People typically learn through exposure to visual stimuli associated with linguistic descriptions. For instance, teaching visual concepts to children is often accompanied by descriptions in text or speech. This motivates the question of how this learning process could be computationally modeled. In this dissertation we explored three settings, where we showed that combining language and vision is useful for machine perception using images and videos.
First, we addressed the question of how to utilize purely textual description of visual classes with no training images, to learn explicit visual classifiers for them. We propose and investigate two baseline formulations, based on regression and domain transfer that predict a classifier. Then, we propose a new constrained optimization formulation that combines a regression function and a knowledge transfer function with additional constraints to predict the classifier parameters for new classes. We also proposed kernelized models, which allow utilizing any kernel functions in the visual space and text space. We applied the models to predict visual classifiers for two fine-grained categorization datasets, and the results indicate successful predictions against several baselines.
Second, we modeled searching for events in videos as a language and vision problem, where we proposed a zero-shot event detection method using multi-modal distributional semantic embedding of videos. Our zero-shot event detection model is built on top of distributional semantics and extends it in the following directions: (a) semantic embedding of multimodal information in videos (with focus on the visual modalities), (b) automatically determining relevance of concepts/attributes to a free text query, which could be useful for other applications, and (c) retrieving videos by free text event query based on their content. We validated our method on the TRECVID MED (Multimedia Event Detection) challenge. Using only the event title as a query, our method outperformed the state-of-the-art that uses big descriptions.

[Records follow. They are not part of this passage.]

Relaxed structures: IrB

Films of IrB were cut with (001), (010) or (100) faces. Each has the bulk's composition, and bare surfaces. The in-plane lattice was held at the bulk's, and all atoms relaxed.

The (001) surface of IrB (Pnma), 8.1 Å film, relaxed in PBEsol (Quantum ESPRESSO):
16
Lattice="5.7402 0 0 0 3.8196 0 0 0 19.1529" pbc="T T F"
Ir 1.314 0.955 6.61
B 3.395 0.955 6.588
B 2.346 2.865 6.588
Ir 4.426 2.865 6.611
B 0.555 0.955 8.555
Ir 4.205 0.955 8.586
Ir 1.535 2.865 8.585
B 5.185 2.865 8.555
Ir 1.335 0.955 10.567
B 3.425 0.955 10.598
B 2.315 2.865 10.598
Ir 4.405 2.865 10.568
Ir 4.185 0.955 12.543
Ir 1.556 2.865 12.542
B 0.524 0.955 12.564
B 5.216 2.865 12.565

The (010) surface of IrB (Pnma), 7.6 Å film, relaxed in PBEsol (Quantum ESPRESSO):
16
Lattice="4.0383 0 0 0 5.7402 0 0 0 18.7345" pbc="T T F"
Ir 2.019 1.59 6.549
B 0 2.425 6.542
Ir 0 4.46 6.549
B 2.019 5.295 6.542
B 2.019 0.596 8.379
Ir 0 1.372 8.419
B 0 3.466 8.379
Ir 2.019 4.242 8.419
Ir 2.019 1.498 10.316
Ir 0 4.369 10.316
B 0 2.274 10.355
B 2.019 5.144 10.355
B 2.019 0.446 12.192
Ir 0 1.28 12.185
B 0 3.316 12.192
Ir 2.019 4.15 12.185

The (100) surface of IrB (Pnma), 11.5 Å film, relaxed in PBEsol (Quantum ESPRESSO):
16
Lattice="3.8196 0 0 0 4.0383 0 0 0 23.3851" pbc="T T F"
B 2.865 0.002 6.684
Ir 2.865 2.021 7.304
Ir 0.955 0.002 7.393
B 0.955 2.021 8.226
B 2.865 2.02 9.403
Ir 2.865 0.001 10.153
Ir 0.955 2.02 10.344
B 0.955 0.001 11.14
B 2.865 4.038 12.245
Ir 2.865 2.018 13.041
Ir 0.955 4.038 13.232
B 0.955 2.018 13.982
B 2.865 2.017 15.16
Ir 2.865 4.036 15.992
Ir 0.955 2.017 16.081
B 0.955 4.036 16.702
Relaxed structures: Sr2InVO6

In Sr2InVO6, every In atom was replaced by Al, Mn, Ga or Y. Each began in the structure of Sr2InVO6, and the atoms and the lattice relaxed within its symmetry.

Sr2InVO6 (Fm-3m), unstable to distortion according to a learned potential, relaxed in PBEsol (VASP):
{"group": "Fm-3m", "cell": {"a": 7.949}, "sites": [["In", "4a", 0, 0, 0], ["O", "24e", 0, 0, 0.2654], ["Sr", "8c", 0.25, 0.25, 0.25], ["V", "4b", 0, 0, 0.5]]}

Sr2InVO6 (Fm-3m), unstable to distortion according to a learned potential, relaxed in PBE (Quantum ESPRESSO):
{"group": "Fm-3m", "cell": {"a": 8.034}, "sites": [["In", "4a", 0, 0, 0], ["O", "24e", 0, 0, 0.2658], ["Sr", "8c", 0.25, 0.25, 0.25], ["V", "4b", 0, 0, 0.5]]}

Sr2YVO6 (Fm-3m), unstable to distortion according to a learned potential, relaxed in PBEsol (VASP):
{"group": "Fm-3m", "cell": {"a": 8.087}, "sites": [["O", "24e", 0, 0, 0.269], ["Sr", "8c", 0.25, 0.25, 0.25], ["V", "4b", 0, 0, 0.5], ["Y", "4a", 0, 0, 0]]}

Sr2GaVO6 (Fm-3m), held on the lattice of Sr2InVO6, relaxed in PBEsol (VASP):
{"group": "Fm-3m", "cell": {"a": 7.949}, "sites": [["Ga", "4a", 0, 0, 0], ["O", "24e", 0, 0, 0.2582], ["Sr", "8c", 0.25, 0.25, 0.25], ["V", "4b", 0, 0, 0.5]]}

Third, and motivated by the aforementioned results, we proposed a uniform and scalable setting to learn unbounded number of visual facts. We proposed models that can learn, not only objects, but also their actions, attributes and interactions with other objects, in one unified learning framework and in a never-ending way. The training data comes as structured facts in images, including (1) objects (e.g., <boy>), (2) attributes (e.g.,<boy, tall>), (3) actions (e.g., <boy, playing>, and (4) interactions (e.g., <boy, riding, a horse >). We have worked on the scale of 814,000 images and 202,000 unique visual facts. Our experiments show the advantage of relating facts by the structure in the proposed models compared to four designed baselines on bidirectional fact retrieval.